AW: SMP for pc686 BSP

Chris Johns chrisj at rtems.org
Fri May 17 02:26:07 UTC 2019


On 17/5/19 2:11 am, Jan.Sommer at dlr.de wrote:
>> -----Ursprüngliche Nachricht-----
>> Von: Joel Sherrill [mailto:joel at rtems.org]
>> Gesendet: Donnerstag, 16. Mai 2019 16:33
>> An: Sommer, Jan
>> Cc: rtems-devel at rtems.org
>> Betreff: Re: SMP for pc686 BSP
>>
>>
>>
>> On Thu, May 16, 2019, 9:01 AM <Jan.Sommer at dlr.de> wrote:
>>
>>
>> 	Hello,
>>
>> 	I have been working recently to enable SMP for the pc686-BSP and
>> managed to get a basic setup running with 2 cores which currently passes
>> 44/57 smptests.
>> 	Next step is to make it work for arbitrary numbers of cores. The goal
>> is to push the patches upstream.
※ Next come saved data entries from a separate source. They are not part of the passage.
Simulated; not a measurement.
{"material": "amorphous Si₆₀Ta₂₆Y₁₄ oxynitride with 12% N", "family": "silicate, aluminate and oxynitride glasses", "design": {"Al": 0, "Mg": 0, "Sr": 0, "La": 0, "Y": 14, "Sc": 0, "Ta": 26, "Ti": 0, "nitrogen": 12}, "nominal_atomic_percent": {"Si": 20.39, "Ta": 8.83, "Y": 4.76, "O": 58.1, "N": 7.92}, "method": "One small cell of this glass, which a learned potential quenched from the melt. r²SCAN in the DFT code relaxed the atoms without spin, in a cell whose volume the potential had set, and HSE06 was run on the result. A gap lies between a cell's highest filled and lowest empty levels at Γ, so tail and defect states count. The formation energy is from the elements' crystals and O₂ and N₂ molecules, with no correction. The quench is many orders of magnitude faster than any real melt's, and the glass has no hydrogen or pores, so a deposited film may be denser or lighter. This composition may crystallise, unmix or lose nitrogen when it is really melted.", "check_against_measurements": "None of these values has been checked against measurements.", "atoms_in_the_cell": {"N": 6, "O": 45, "Si": 16, "Ta": 7, "Y": 3}, "shows_crystalline_order": false, "formation_energy_ev_per_atom": -2.751, "r2scan_gap_ev": 3.545, "hse06_gap_ev": 4.534, "relaxation": {"converged": true, "steps": 9, "energy_change_ev": -0.174, "largest_force_left_ev_per_angstrom": 0.046}, "structure_from_the_learned_potential": {"cubic_cell_side_angstrom": 10.388, "positions_angstrom": {"N": [[6.187, 8.958, 7.277], [7.921, 3.261, 5.399], [8.782, 4.507, 0.638], [1.189, 5.509, 4.612], [3.124, 6.878, 2.967], [4.555, 1.149, 6.255]], "O": [[6.077, 6.156, 6.673], [1.22, 6.242, 7.217], [6.434, 3.125, 0.415], [9.723, 1.387, 6.2], [2.19, 7.576, 0.525], [8.353, 9.664, 1.685], [0.327, 9.072, 5.698], [0.481, 4.5, 9.733], [9.067, 1.218, 10.259], [8.13, 6.045, 5.468], [6.718, 7.2, 9.381], [7.898, 8.555, 4.326], [6.402, 5.673, 1.082], [4.814, 7.69, 0.818], [0.311, 7.15, 2.822], [2.929, 8.686, 4.878], [7.408, 1.66, 7.557], [1.488, 4.949, 1.889], [3.217, 3.354, 5.212], [3.614, 6.174, 5.617], [3.233, 0.954, 3.845], [5.358, 7.739, 4.544], [8.564, 4.971, 8.228], [0.849, 2.165, 0.69], [9.783, 3.527, 3.07], [8.399, 7.828, 7.291], [6.542, 0.752, 0.672], [4.319, 1.514, 1.404], [5.158, 0.862, 9.125], [0.69, 9.903, 3.004], [1.836, 1.153, 5.882], [4.281, 3.022, 9.755], [5.861, 3.953, 7.797], [8.279, 1.532, 3.277], [0.927, 3.477, 6.698], [7.348, 0.49, 5.357], [3.15, 4.56, 7.928], [5.635, 10.368, 3.161], [7.945, 9.456, 9.446], [0.721, 1.498, 8.446], [0.738, 9.967, 10.256], [3.42, 9.457, 2.055], [9.931, 6.829, 9.852], [7.227, 3.944, 2.825], [4.551, 5.673, 9.561]], "Si": [[8.14, 1.704, 6.108], [1.527, 6.122, 3.086], [5.331, 1.887, 0.113], [3.371, 1.776, 5.323], [3.781, 7.318, 4.505], [7.941, 0.128, 0.298], [4.168, 0.407, 2.54], [5.639, 6.577, 0.01], [0.683, 1.926, 6.906], [0.296, 1.062, 9.968], [3.384, 7.89, 1.581], [7.184, 4.268, 1.226], [8.313, 3.128, 3.698], [4.529, 4.208, 8.719], [7.351, 8.357, 8.424], [9.406, 5.313, 9.627]], "Ta": [[6.833, 7.674, 5.773], [1.512, 9.886, 4.599], [5.824, 0.534, 7.427], [7.342, 4.729, 6.768], [2.223, 4.865, 6.059], [7.461, 10.211, 3.466], [0.134, 3.775, 1.317]], "Y": [[0.024, 8.454, 1.133], [10.133, 6.997, 5.758], [1.912, 6.099, 9.247]]}}, "structure_relaxed_by_dft": {"cubic_cell_side_angstrom": 10.388, "positions_angstrom": {"N": [[6.231, 8.97, 7.25], [7.952, 3.277, 5.38], [8.784, 4.512, 0.62], [1.181, 5.424, 4.58], [3.112, 6.866, 2.972], [4.59, 1.133, 6.251]], "O": [[6.065, 6.141, 6.673], [1.155, 6.2, 7.19], [6.423, 3.157, 0.439], [9.732, 1.356, 6.183], [2.17, 7.562, 0.558], [8.381, 9.665, 1.679], [0.272, 9.061, 5.64], [0.467, 4.488, 9.703], [9.082, 1.248, 10.272], [8.113, 6.034, 5.482], [6.721, 7.237, 9.384], [7.869, 8.572, 4.33], [6.437, 5.724, 1.095], [4.806, 7.71, 0.822], [0.302, 7.175, 2.926], [2.901, 8.659, 4.903], [7.426, 1.685, 7.524], [1.452, 4.99, 1.841], [3.214, 3.343, 5.259], [3.569, 6.15, 5.622], [3.27, 0.972, 3.847], [5.325, 7.735, 4.578], [8.567, 4.976, 8.212], [0.909, 2.164, 0.658], [9.765, 3.492, 3.0], [8.391, 7.774, 7.29], [6.572, 0.773, 0.719], [4.328, 1.507, 1.418], [5.236, 0.881, 9.141], [0.724, 9.906, 3.009], [1.846, 1.142, 5.89], [4.273, 3.011, 9.757], [5.869, 3.987, 7.83], [8.201, 1.568, 3.233], [0.895, 3.459, 6.708], [7.379, 0.501, 5.321], [3.146, 4.58, 7.961], [5.639, 10.325, 3.181], [7.95, 9.502, 9.428], [0.713, 1.453, 8.44], [0.737, 9.962, 10.288], [3.424, 9.448, 2.077], [9.926, 6.827, 9.853], [7.223, 4.008, 2.833], [4.571, 5.679, 9.595]], "Si": [[8.16, 1.71, 6.083], [1.511, 6.113, 3.084], [5.347, 1.9, 0.139], [3.387, 1.769, 5.335], [3.754, 7.299, 4.522], [7.959, 0.151, 0.303], [4.176, 0.4, 2.557], [5.648, 6.602, 0.017], [0.682, 1.911, 6.904], [0.308, 1.05, 9.972], [3.379, 7.884, 1.59], [7.194, 4.303, 1.229], [8.295, 3.15, 3.673], [4.518, 4.222, 8.745], [7.385, 8.372, 8.416], [9.404, 5.311, 9.616]], "Ta": [[6.808, 7.663, 5.79], [1.499, 9.882, 4.616], [5.846, 0.539, 7.431], [7.336, 4.718, 6.782], [2.176, 4.854, 6.069], [7.464, 10.212, 3.442], [0.152, 3.761, 1.278]], "Y": [[0.031, 8.419, 1.154], [10.128, 6.972, 5.643], [1.913, 6.09, 9.219]]}}, "run_times": ["a learned potential's quench at 7 K/ps in LAMMPS, 4 melts to a run, 4 runs (400 to 401 atoms): 3,691 to 4,329 s each on 4 vCPUs (AMD EPYC).", "a learned potential's quench of 6 small cells in LAMMPS (82 atoms): 302 s on 4 vCPUs (AMD EPYC).", "r²SCAN relaxation, 6 runs (77 to 82 atoms): 64 to 81 s each on 16 vCPUs (Intel Xeon).", "r²SCAN single point, 6 runs (77 to 82 atoms): 7 to 13 s each on 16 vCPUs (Intel Xeon).", "HSE06 single point, 6 runs (77 to 82 atoms): 19 to 30 s each on 16 vCPUs (Intel Xeon)."]}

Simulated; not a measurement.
{"material": "Cu₃Sn with Fe on 6 of 30 Cu sites and Sb on 1 of 10 Sn sites", "family": "alloyed compounds of solder joints and wire bonds", "design": {"compound": "Cu3Sn", "pad_additive": "Fe", "pad_percent": 20, "solder_additive": "Sb", "solder_percent": 10}, "formula": "Cu24Fe6Sn9Sb", "started_from": "a measured structure of the plain compound (Müller and Lidin, Acta Crystallographica B, 2014; Crystallography Open Database 2310774)", "space_group_of_that_start": "Cmcm", "method": "r²SCAN, at 0 K, with the cell and atoms relaxed and without spin–orbit coupling", "check_against_measurements": {"summary": "For plain compounds the change of volume passed its check against diffraction, where differences between two missed by 1.6 percentage points (root mean square, 106 crystals), or 2.1 for those of Fe and Co (19). So did an additive's effect on it in alloys without Fe or Co, missing by 0.8 in 10 series. The heat was compared with calorimetry on 52 crystals, and on 11 additions, whose effects it missed by 3.7 kJ for each mole of atoms, against a bar of 2.5, and the energy above rivals is unchecked.", "properties": {"change of volume": {"bar": "missed, with an error in an additive's effect of 1.01 percentage points in alloys with Fe or Co, the only ones that missed, against a bar of 1 and 1.7 for predicting no change", "least_change_taken_as_resolved": "2.2 percentage points"}, "heat of reaction": {"bar": "missed, with an error in a change of 11 kJ for each mole of atoms, against a bar of 8 and 27 for predicting no change", "least_change_taken_as_resolved": "11.1 kJ/mol of atoms"}}}, "warnings": "The compound is in the lowest of the ordered structures that were tried, which isn't always the one that is known, and it may form only when hot or under pressure. Most measured compounds of Cu, Ni, Fe and Co give out more heat than is calculated, so a positive heat needn't mean that one doesn't form. The rivals are the elements and a list of binary compounds, calculated in the same way, with no solid solutions or ternary compounds. Phonons aren't tested.", "volume_change_on_forming_from_the_solid_elements_percent": -9.82, "heat_of_formation_kJ_per_mole_of_atoms": 2.6, "energy_above_its_rivals_kJ_per_mole_of_atoms": 4.85, "rivals_lowest_mixture_by_shares_of_the_atoms": {"Cu": 0.375, "Fe": 0.15, "Sb": 0.025, "CuSn": 0.45}, "largest_move_of_an_atom_on_relaxing_angstrom": 0.26, "largest_strain_of_the_cells_shape_percent": 1.4, "passes_the_test_of_stability": true, "test_of_stability": "On relaxing, no atom moves by over 0.6 Å and the cell's shape strains by at most 12%. The crystal also lies at most 5 kJ for each mole of atoms above its rivals, or, if the compound without additives already lies above its own rivals, at most 5 kJ more than that.", "volume_cubic_angstrom_per_atom": 14.086, "density_g_per_cm3": 8.99, "structure_before_relaxing": {"cell_angstrom": [[4.2679, 0.0, 0.0], [0.0, 2.7185, 23.5361], [0.0, -2.7185, 23.5361]], "symbols": ["Cu", "Cu", "Cu", "Fe", "Cu", "Cu", "Cu", "Cu", "Fe", "Cu", "Cu", "Cu", "Cu", "Cu", "Cu", "Fe", "Fe", "Cu", "Cu", "Cu", "Cu", "Cu", "Cu", "Cu", "Cu", "Cu", "Fe", "Cu", "Cu", "Fe", "Sn", "Sn", "Sn", "Sn", "Sn", "Sn", "Sn", "Sn", "Sb", "Sn"], "fractional_positions": [[0.0, 0.9691, 0.9691], [0.5, 0.0309, 0.0309], [0.0, 0.8696, 0.8696], [0.5, 0.1304, 0.1304], [0.0, 0.7692, 0.7692], [0.5, 0.2308, 0.2308], [0.0, 0.6692, 0.6692], [0.5, 0.3308, 0.3308], [0.0, 0.5686, 0.5686], [0.5, 0.4314, 0.4314], [0.0, 0.7775, 0.2545], [0.5, 0.2225, 0.7455], [0.5, 0.7455, 0.2225], [0.0, 0.2545, 0.7775], [0.0, 0.1693, 0.6625], [0.5, 0.8307, 0.3375], [0.5, 0.3375, 0.8307], [0.0, 0.6625, 0.1693], [0.0, 0.0683, 0.5631], [0.5, 0.9317, 0.4369], [0.5, 0.4369, 0.9317], [0.0, 0.5631, 0.0683], [0.0, 0.968, 0.464], [0.5, 0.032, 0.536], [0.5, 0.536, 0.032], [0.0, 0.464, 0.968], [0.0, 0.8673, 0.3651], [0.5, 0.1327, 0.6349], [0.5, 0.6349, 0.1327], [0.0, 0.3651, 0.8673], [0.0, 0.4662, 0.4662], [0.5, 0.5338, 0.5338], [0.0, 0.3662, 0.3662], [0.5, 0.6338, 0.6338], [0.0, 0.2661, 0.2661], [0.5, 0.7339, 0.7339], [0.0, 0.1663, 0.1663], [0.5, 0.8337, 0.8337], [0.0, 0.0668, 0.0668], [0.5, 0.9332, 0.9332]]}, "structure_after_relaxing": {"cell_angstrom": [[4.3151, -0.0, 0.0], [0.0, 2.7097, 24.0947], [0.0, -2.7097, 24.0947]], "symbols": ["Cu", "Cu", "Cu", "Fe", "Cu", "Cu", "Cu", "Cu", "Fe", "Cu", "Cu", "Cu", "Cu", "Cu", "Cu", "Fe", "Fe", "Cu", "Cu", "Cu", "Cu", "Cu", "Cu", "Cu", "Cu", "Cu", "Fe", "Cu", "Cu", "Fe", "Sn", "Sn", "Sn", "Sn", "Sn", "Sn", "Sn", "Sn", "Sb", "Sn"], "fractional_positions": [[-0.0, 0.96958, 0.96958], [0.5, 0.02832, 0.02832], [-0.0, 0.86989, 0.86989], [0.5, 0.1272, 0.1272], [-0.0, 0.77022, 0.77022], [0.5, 0.23071, 0.23071], [-0.0, 0.67111, 0.67111], [0.5, 0.3301, 0.3301], [-0.0, 0.57389, 0.57389], [0.5, 0.43009, 0.43009], [-0.0, 0.77062, 0.25874], [0.5, 0.22484, 0.74244], [0.5, 0.74244, 0.22484], [0.0, 0.25874, 0.77062], [-0.0, 0.16878, 0.66125], [0.5, 0.83658, 0.33263], [0.5, 0.33263, 0.83658], [-0.0, 0.66125, 0.16878], [0.0, 0.06786, 0.56299], [0.5, 0.93692, 0.43349], [0.5, 0.43349, 0.93692], [-0.0, 0.56299, 0.06786], [-0.0, 0.97021, 0.46177], [0.5, 0.03234, 0.53692], [0.5, 0.53692, 0.03234], [-0.0, 0.46177, 0.97021], [-0.0, 0.86447, 0.36817], [0.5, 0.13324, 0.63521], [0.5, 0.63521, 0.13324], [0.0, 0.36817, 0.86447], [-0.0, 0.46492, 0.46492], [0.5, 0.53423, 0.53423], [-0.0, 0.3653, 0.3653], [0.5, 0.63597, 0.63597], [-0.0, 0.26597, 0.26597], [0.5, 0.73439, 0.73439], [-0.0, 0.16596, 0.16596], [0.5, 0.83414, 0.83414], [-0.0, 0.0652, 0.0652], [0.5, 0.93332, 0.93332]]}, "additives_sites": "One ordered arrangement, the lowest that the learned potential PET-MAD found on relaxing candidates. It also gave the starting volume.", "moments_from_a_parallel_start_bohr_magnetons": [0.01, 0.01, 0.0, 2.74, 0.0, -0.0, 0.01, -0.0, 2.75, -0.0, 0.01, 0.0, 0.0, 0.01, -0.0, 2.83, 2.83, -0.0, 0.0, 0.01, 0.01, 0.0, 0.0, -0.0, -0.0, 0.0, 2.82, -0.0, -0.0, 2.82, -0.0, -0.02, 0.0, -0.05, -0.0, 0.0, -0.03, -0.0, -0.02, 0.0], "run_times": ["search of arrangements with the learned potential PET-MAD (40 atoms): 267 s on 16 vCPUs (AMD EPYC).", "r²SCAN relaxation of the cell, 2 runs (40 atoms): 3,304 to 5,043 s each on 16 vCPUs (AMD EPYC, Intel Xeon).", "r²SCAN relaxation of the cell, 2 runs (40 atoms): 3,993 to 5,275 s each on 60 vCPUs (Intel Xeon)."]}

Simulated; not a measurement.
{"formula": "C18H11N3O2", "space_group": "P1", "property": "Bader charges", "method": {"name": "r²SCAN+rVV10, with Bader's analysis of the density", "program": "our DFT code", "known_error": "In our tests on over 100 crystals, our DFT code's and VASP's mean charges of an element differed by 0.01 e in the median, and by about 0.3 e at most, in perchlorates, where our DFT code's match a calculation with all the electrons."}, "notes": ["Sites are numbered by element in the order of the structure's list, and are given only where an element's atoms differ by 0.05 e or more.", "A Bader charge is not an oxidation state: in a salt it's usually smaller, and in an alloy it also counts how the atoms share the space.", "Our own script averages the atoms' charges, and gives any maximum of the density on a bond between two like atoms of a non-metal or metalloid to those atoms."], "caution": "The crystal's structure or ground state is in some doubt; see the notes after the results.", "values": {"mean_charges_e": {"C": 0.12, "H": 0.09, "O": -0.51, "N": -0.72}, "charges_of_unlike_sites_e": {"C1": 0.24, "C2": 0.01, "C3": -0.04, "C4": 0.03, "C5": -0.08, "C6": -0.04, "C7": -0.02, "C8": -0.02, "C9": -0.01, "C10": 0.98, "C11": 0.24, "C12": 0.22, "C13": 0.02, "C14": -0.02, "C15": -0.05, "C16": -0.04, "C17": 1.0, "C18": 0.03, "C19": -0.08, "C20": -0.01, "C21": 0.01, "C22": -0.03, "C23": 0.99, "C24": -0.05, "C25": -0.01, "C26": 0.23, "C27": -0.01, "C28": -0.06, "C29": -0.01, "C30": -0.01, "C31": -0.02, "C32": 0.0, "C33": 0.99, "C34": 0.0, "C35": 0.02, "C36": -0.04, "H1": 0.06, "H2": 0.08, "H3": 0.12, "H4": 0.08, "H5": 0.11, "H6": 0.08, "H7": 0.11, "H8": 0.07, "H9": 0.11, "H10": 0.07, "H11": 0.11, "H12": 0.07, "H13": 0.08, "H14": 0.11, "H15": 0.06, "H16": 0.07, "H17": 0.09, "H18": 0.12, "H19": 0.1, "H20": 0.11, "H21": 0.06, "H22": 0.12, "N1": -1.26, "N2": -1.24, "N3": 0.33, "N4": 0.34, "N5": -1.26, "N6": -1.26}, "mean_basin_volumes_Å3": {"C": 10.3, "H": 6.2, "O": 17.1, "N": 16.7}}, "structure": {"cell": {"a": 6.067, "b": 8.456, "c": 14.005, "alpha": 85.55, "beta": 83.75, "gamma": 75.73}, "sites": [["C", "1a", 0, 0, 0], ["C", "1a", 0.0015, 0.7629, 0.8147], ["C", "1a", 0.0182, 0.511, 0.6167], ["C", "1a", 0.0345, 0.3615, 0.2378], ["C", "1a", 0.0556, 0.5099, 0.2845], ["C", "1a", 0.0915, 0.5974, 0.5383], ["C", "1a", 0.1241, 0.946, 0.6521], ["C", "1a", 0.161, 0.3978, 0.6781], ["C", "1a", 0.1742, 0.3374, 0.0717], ["C", "1a", 0.2023, 0.0619, 0.2537], ["C", "1a", 0.2247, 0.7308, 0.7717], ["C", "1a", 0.2588, 0.2195, 0.2264], ["C", "1a", 0.2886, 0.8217, 0.6913], ["C", "1a", 0.3243, 0.5949, 0.5044], ["C", "1a", 0.3403, 0.2313, 0.1179], ["C", "1a", 0.375, 0.3091, 0.6503], ["C", "1a", 0.4353, 0.233, 0.2863], ["C", "1a", 0.4717, 0.3022, 0.5465], ["C", "1a", 0.5062, 0.4673, 0.5117], ["C", "1a", 0.5315, 0.2007, 0.7088], ["C", "1a", 0.5628, 0.1458, 0.0772], ["C", "1a", 0.6127, 0.601, 0.1797], ["C", "1a", 0.6489, 0.0142, 0.5075], ["C", "1a", 0.6519, 0.652, 0.2653], ["C", "1a", 0.6539, 0.2058, 0.9887], ["C", "1a", 0.6929, 0.157, 0.5485], ["C", "1a", 0.696, 0.0082, 0.1242], ["C", "1a", 0.7184, 0.114, 0.6572], ["C", "1a", 0.7835, 0.5145, 0.112], ["C", "1a", 0.8403, 0.8902, 0.777], ["C", "1a", 0.8708, 0.6345, 0.3001], ["C", "1a", 0.8716, 0.1354, 0.9509], ["C", "1a", 0.8928, 0.1949, 0.4927], ["C", "1a", 0.8977, 0.9838, 0.6947], ["C", "1a", 0.9126, 0.9329, 0.0851], ["C", "1a", 0.9848, 0.4131, 0.1353], ["H", "1a", 0.094, 0.3827, 0.7526], ["H", "1a", 0.1739, 0.0147, 0.5885], ["H", "1a", 0.1837, 0.3623, -0.0053], ["H", "1a", 0.2184, 0.5153, 0.3078], ["H", "1a", 0.3534, 0.2704, 0.5021], ["H", "1a", 0.3556, 0.7084, 0.4707], ["H", "1a", 0.463, 0.7928, 0.6589], ["H", "1a", 0.4423, 0.6462, 0.1564], ["H", "1a", 0.5014, 0.1881, 0.7864], ["H", "1a", 0.508, 0.7315, 0.3044], ["H", "1a", 0.5553, 0.3125, 0.9516], ["H", "1a", 0.6311, 0.9573, 0.1916], ["H", "1a", 0.677, 0.4826, 0.489], ["H", "1a", 0.6662, 0.9149, 0.81], ["H", "1a", 0.7507, 0.5321, 0.0367], ["H", "1a", 0.8373, 0.5434, 0.6406], ["H", "1a", 0.8878, 0.7336, 0.3413], ["H", "1a", 0.8972, 0.3139, 0.2771], ["H", "1a", 0.9446, 0.1835, 0.8844], ["H", "1a", 0.9562, 0.6883, 0.8764], ["H", "1a", 0.9616, 0.6907, 0.5051], ["H", "1a", 1.0143, 0.8267, 0.1214], ["O", "1a", 0.317, 0.0099, 0.8961], ["O", "1a", 0.3229, 0.5007, 0.8711], ["O", "1a", 0.3342, 0.7974, 0.9947], ["O", "1a", 0.5953, 0.5815, 0.7835], ["N", "1a", 0.0503, 0.2223, 0.4472], ["N", "1a", 0.1558, 0.9387, 0.2748], ["N", "1a", 0.2321, 0.9309, 0.9615], ["N", "1a", 0.3926, 0.5961, 0.8113], ["N", "1a", 0.5777, 0.2415, 0.3323], ["N", "1a", 0.6066, 0.9011, 0.4798]], "relaxed_in": "r²SCAN+rVV10", "starting_structure": "a measured one from the Crystallography Open Database"}, "ground_state": {"method": "r²SCAN+rVV10", "program": "our DFT code", "energy_above_hull_meV_per_atom": 413, "magnetic_order": "none"}, "notes_on_the_results": {"notes": ["The basins leave out 2% of the cell, where the density is under 0.001 electrons per bohr³.", "The remaining notes are on the crystal's structure and ground state.", "In our tests on crystals of molecules, so narrow a gap in r²SCAN+rVV10 was typically 25 to 40% narrower than HSE06's, which may itself be too narrow."]}, "run_times": {"this_property": ["Our DFT code, r²SCAN+rVV10 single point with Bader charges (68 atoms, 72 k-points): 95 s on 16 vCPUs (Intel Xeon)."]}}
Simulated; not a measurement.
{"formula": "Ca4Bi2O", "space_group": "I4/mmm", "property": "point defect", "of": {"defect": "Bi vacancy"}, "method": {"name": "HSE06 supercell at one k-point, with the atoms held where r²SCAN+rVV10 left them after a search in PBEsol, and corrected for its size", "program": "VASP 6.6.1, with our DFT code for the band gap and the permittivities, and pydefect 0.10.1 for the correction", "known_error": "Seven anion vacancies' levels were 0.5 eV from measured ones on average."}, "notes": ["Charges from +3 to −1 were calculated, in a supercell of 49 atoms whose images lie 10.5 Å apart. There, at one mean-value k-point, away from Γ, VASP relaxed eleven defect structures with PBEsol, and then, with r²SCAN+rVV10, the best at each charge that the defect held. A relaxation stops, often at its first step in the second functional, once it is predicted to gain under 4 meV more in the first or 8 meV in the second, and that gain is counted. One that runs out of steps may have up to 50 meV left. The size correction (after Kumagai and Oba) uses a static permittivity of 18 to 44 by axis.", "A shallow level's depth isn't the hybrid's own, since the model takes its mass and permittivity from the study in r²SCAN.", "The remaining notes are on the crystal's structure and ground state.", "Without spin–orbit coupling, the gap in r²SCAN+rVV10 of a compound of Pb, Bi or Po can be far wider than the real one, as it is in PbTe and Bi₂Te₃.", "With spin–orbit coupling a gap in r²SCAN+rVV10 is usually too narrow, so it needn't be nearer the real one than the gap without."], "structure": {"cell": {"a": 4.715, "c": 16.432}, "sites": [["Ca", "4c", 0, 0.5, 0], ["Ca", "4e", 0, 0, 0.1632], ["Bi", "4e", 0, 0, 0.3594], ["O", "2a", 0, 0, 0]], "relaxed_in": "r²SCAN+rVV10", "starting_structure": "a calculated one from the Materials Project"}, "values": {"host_band_gap_eV": 1.43, "stable_charges": [2, 1, 0], "transition_levels": [{"charges": "+2/+1", "above_valence_band_eV": 0.4, "below_conduction_band_eV": 1.02}, {"charges": "+1/0", "above_valence_band_eV": 1.43, "below_conduction_band_eV": 0.0, "kind": "shallow donor"}]}, "ground_state": {"method": "r²SCAN+rVV10", "program": "our DFT code", "energy_above_hull_meV_per_atom": 0, "magnetic_order": "none"}, "notes_on_the_results": {"notes": ["VASP then ran HSE06 on four of the defect's structures and on the perfect cell, with the atoms held. Those are the states that were stable in r²SCAN or might become so, and the hybrid hasn't tested any other charge. The valence-band top is the perfect cell's highest level, moved by r²SCAN's step from its k-point to the true top, and the gap of 1.4 eV is HSE06's by our DFT code. These values leave out spin–orbit coupling, which narrows the ground state's gap by 0.52 eV.", "As the Fermi level rises through the gap, the defect's charge goes from +2 to +1, then 0. (+2/+1) lies 0.40 eV above the valence-band top and 1.02 eV below the conduction-band bottom. (+1/0) is shallow: no deeper state of its electron was found, and a hydrogen-like model with a calculated band mass of 0.26 free-electron masses binds it by under 0.01 eV. No negative state was found to be stable in the gap.", "Counting from the valence-band top, the study from r²SCAN+rVV10's energies, in the same gap, has (+2/+1) at 0.39 eV; (+1/0) at 1.38 eV.", "At a charge of +2, with one unpaired electron, its 9 nearest Ca (at first 3.22 to 3.35 Å away) move about 0.1 Å outwards. At a charge of +1, its 9 nearest Ca (at first 3.22 to 3.35 Å away) move by up to 0.1 Å outwards and 0.5 Å inwards."]}, "run_times": {"this_property": ["Our DFT code, r²SCAN single point, 2 runs (7 atoms): 5 s (75 k-points) and 6 s (243 k-points) on 4 vCPUs (AMD EPYC).", "Our DFT code, r²SCAN single point with band energies, 4 runs (7 atoms): from 5 s (75 k-points, bands at 12 k-points) to 8 s (75 k-points, bands at 39 k-points) on 4 vCPUs (AMD EPYC), summing to 25 s.", "Our DFT code, HSE06 single point with band energies (7 atoms, 147 k-points, bands at 3 k-points): 61 s on 16 vCPUs (AMD EPYC).", "Our DFT code, r²SCAN DFPT Γ-point phonons, permittivity and Born charges with their ground state (7 atoms, 147 k-points, 1,176-point k-mesh for the density and further k-points of its own for the field's response): 82 s on 16 vCPUs (AMD EPYC).", "Our DFT code, r²SCAN DFPT Γ-point phonons with their ground state (7 atoms, 512 k-points): 41 s on 16 vCPUs (AMD EPYC).", "pydefect, finite-size charge corrections, 16 runs: 2 to 3 s each on 4 vCPUs (AMD EPYC), summing to 40 s.", "Its runs, timed or not, include those on the perfect crystal, and the semilocal search for the defect's structures."]}}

That's why I would like to ask the more
>> experienced x86-gurus what would be the preferred direction for some
>> questions.
>>
>> 	1. If I understand it correctly the start16.S is only compiled for SMP
>> configurations since bin2boot has been removed.
>> 	Would you be ok, if I create a "startAP.S" from it, i.e. remove the
>> ifdef SMP_SECONDARY_CORE and the A20 gate enabling (is done by the
>> BSP) to have a minimal ASM-file to bring up an AP?
>>
>> 	2. According to the Intel MultiProcessor Specification the LAPIC IDs
>> do not have to be consecutive
>> 	Thus, in smp-imps.h the "imps_cpu_apic_map" is created. It is
>> populated at the beginning, but all other code uses the LAPIC ID for
>> processor identification.
>> 	Are non-consecutive processor numbers only a theoretical issue, or
>> do they appear in real life as well?
>> 	Should I change the code to use the map or keep using the the LAPIC
>> ID?
>>
>> 	3. In the current setup the AP has its own global descriptor table
>> located in start16.S, but because TLS uses the GS segment and writes to it
>> during context switches, it will create problems with multiple APs.
>> 	One idea would be to create a dedicated GDT for each AP and copy
>> the GDT of the BSP before starting each AP. For that I could
>> 	a) define an array of GDTs, but the problem is the dimension as
>> CONFIGURE_MAXIUM_PROCESSORS is not known when compiling the
>> RTEMS libraries.
>> 	b) add it in the Per_CPU_Control structure to the cpu_per_cpu field.
>> 	c) let the BSP allocate memory for each AP's GDT using malloc
>> 	or d) I could update the existing GDT in ldsegs.S to have additional
>> GS segments for each processor core. Question is again how many sections I
>> should put there (255?) and if that would create problems for the user
>> segments (haven't checked yet where they are used).
>>
>> 	Any other ideas, remarks or hints for possible pitfalls are also
>> greatly appreciated.
>>
>>
>>
>> I am happy with anything you do to clean up this BSP to clean it up in single
>> or multiprocessor mode.
>>
>> One ticket you need to address is that the context switch is missing the
>> interlock logic that avoids issues when a thread is migrated. Without the
>> sync point, you can be restoring a thread on one cpu on on core before it is
>> completely saved. I don't recall the ticket number.
>>
> 
> Is it this ticket?: https://devel.rtems.org/ticket/2183
> I looked at the changes from Sebastian and updated the cpu_asm.S to be more close to the one of the ARM architecture.
> I haven't been able to test that in detail yet, because some troubles in getting the APs to properly boot.
> 
> For me the biggest open question atm is 3.) regarding what to do with the GDTs. At the moment I lean towards option 3b and adding the information to the per_CPU structure, because it seems pretty easy.
> In common setups this would increase the structure by 48 bytes additional space (8 bytes for NULL, text, data, gs and 2 user sections).
> Would that be a problem?

Does cpukit/include/rtems/score/percpudata.h help?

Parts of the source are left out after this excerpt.